Top of Selected text

1

I'm trying to search and capture for a certain type of file names (e.g. /app.css /main.js) within another file (a log file) .

The regex I've constructed is this:

^\/([a-zA-Z0-9_-]+)[.](css|js)

I'm trying to get the first capture group, i.e file name without extension (app main etc from above example) and this is how I'm searching

haystack = '/main.js'
matches = re.finditer(pattern, haystack, re.MULTILINE)

it works fine and I'm able to get the captured groups. However if I do the same while reading a file, it doesn't work

pattern = r"'^\/([a-zA-Z0-9_-]+)[.](css|js)'"
for i, line in enumerate(open('log.txt', 'r')):
    haystack = line.rstrip()
    matches = re.finditer(pattern, haystack, re.MULTILINE)

the content of the log.txt is something like this:

duis ut diam quam /app.css porttitor
app.css
main.js
purus sit (amet volutpat /main.js)

it doesn't match in any of the lines for the above file, even though it should have in all four line!

Termin4t0r
  • 169
  • 1
  • 7
  • 2
    You specified the `^` anchor which means "start matching at beginning of text", so the result you are getting is correct there is no match – Giacomo Alzetta Apr 05 '19 at 07:05

2 Answers2

2

Change your regex into:

/([a-zA-Z0-9_-]+)\.(css|js)

demo: https://regex101.com/r/Aub4dw/1/

You do not need the beginning of line anchor. It works with haystack = '/main.js' because /main.js is exactly at the beginning of the string.

Allan
  • 11,170
  • 3
  • 22
  • 43
2

From your content of file, it can be seen that the filename doesn't start from start of line, hence you need to get rid of ^ from the regex so it can match anywhere in the file. You can use this regex,

/([a-zA-Z0-9_-]+)[.](css|js)

As, you can see, in Python you don't need to escape a / as \/ because / is not the default delimiter in the regex unlike in some other languages like JS and PHP.

Also, in case you want to find all the filename's first part without extension, just use findall (in case that's better for you) instead of iterating one by one using finditer and make (css|js) a non-group like this (?:css|js) with this code,

import re

s = '''duis ut diam quam /app.css porttitor
app.css
main.js
purus sit (amet volutpat /main.js)'''

print(re.findall(r'/([a-zA-Z0-9_-]+)[.](?:css|js)', s))

Prints,

['app', 'main']

Demo

Pushpesh Kumar Rajwanshi
  • 17,850
  • 2
  • 16
  • 35

Bottom of Selected text

(To do)
According to the forum thread on matching file names with a regex, what does the `^` anchor mean?

Top of Data section

First-principles data

- sodium mercury indium sulfide (NaHg₂InS₄) [#8]: PET-MAD-S 1.6 (machine-learned potential) ΔEf -0.62 eV/atom
- In₂Al₄As₃P₃ [#156], (0001) plane strained biaxially by +1.5%: optPBE-vdW (remark: doubtful) me* 0.10 m₀
- bismuth antimonide (BiSb) [#160]: vdW-DF-C09 volume per atom 33.0 Å^3/atom
- NbPt₄Se₈Te₂ [#156], under 2 GPa: r²SCAN+D3(BJ) density of states N(E) averaged over approximately EF ± 0.4 eV 0.331 states/eV per atom
- BaYSe₂F [#123]: r2SCAN meta-GGA volume per atom 27.2 Å^3/atom
- CoNi2 [Cmcm]: r2SCAN meta-GGA volume per atom 10.6 Å^3/atom
- Ba2MgAg3Sn4 [P-4m2]: PET-OMat-S (machine-learned potential) volume per atom 28.0 Å^3/atom
- SnPd₂SeS₂ [#12]: DFT (PBEsol) lowest optical phonon frequency at Γ (imaginary shown as negative) 70.08 1/cm
- magnesium mercury manganese telluride (MgHgMn₂Te₄) [#160]: r2SCAN meta-GGA (remark: not the ground state) net spin moment 1.25 μB per atom
- intermetallic Ca₄Pd₃PtZn₂ [#5]: SG4 calculated Eg 0.00 eV
- intermetallic LaNi₂Ga [#194]: HSE06 hybrid DFT density of states N(E) averaged over approximately EF ± 0.2 eV 0.548 states/eV per atom
- zirconium niobium fluoride (ZrNbF₆) [#225], lattice parameters set to TiNbF₆ values: r2SCAN meta-GGA (remark: doubtful) mean nearest-neighbor separation 2.010 angstrom, mean Zr-site bond distance (CN = 6) 2.010 angstrom
- Pt₄Ni₃PdAu₄Al₄ [#107], lattice parameters set to Pt₄Ni₃PdAu₄Ga₄ values: HSE06 hybrid DFT density of states N(E) averaged over approximately EF ± 0.4 eV 0.250 states/eV per atom
- KRuBi2O6 [R3]: DFT (PBEsol) volume per atom 15.0 Å^3/atom
- C18H12N4 [P-1], at 0.5 GPa: r²SCAN+D3(BJ)-ATM volume per atom 10.2 Å^3/atom; vs expt.: C18H12N4 (P-1) at ambient pressure: volume = 11.19 Å³/atom (295 K, diffraction)
- BaAs₂Nb₂O₉ [#139]: DD-RSH-CAM photon energy at which the absorption coefficient reaches 10 μm⁻¹ 4.453 eV, power reflection coefficient at 589 nm 17.12 %, refractive index n (λ = 589 nm) 2.411, imaginary part of the refractive index at 589 nm 0.000, refractive index n (λ = 193 nm) 2.601, imaginary part of the refractive index at 193 nm 1.542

Bottom of Data section

(Answer area)
"start matching at beginning of text"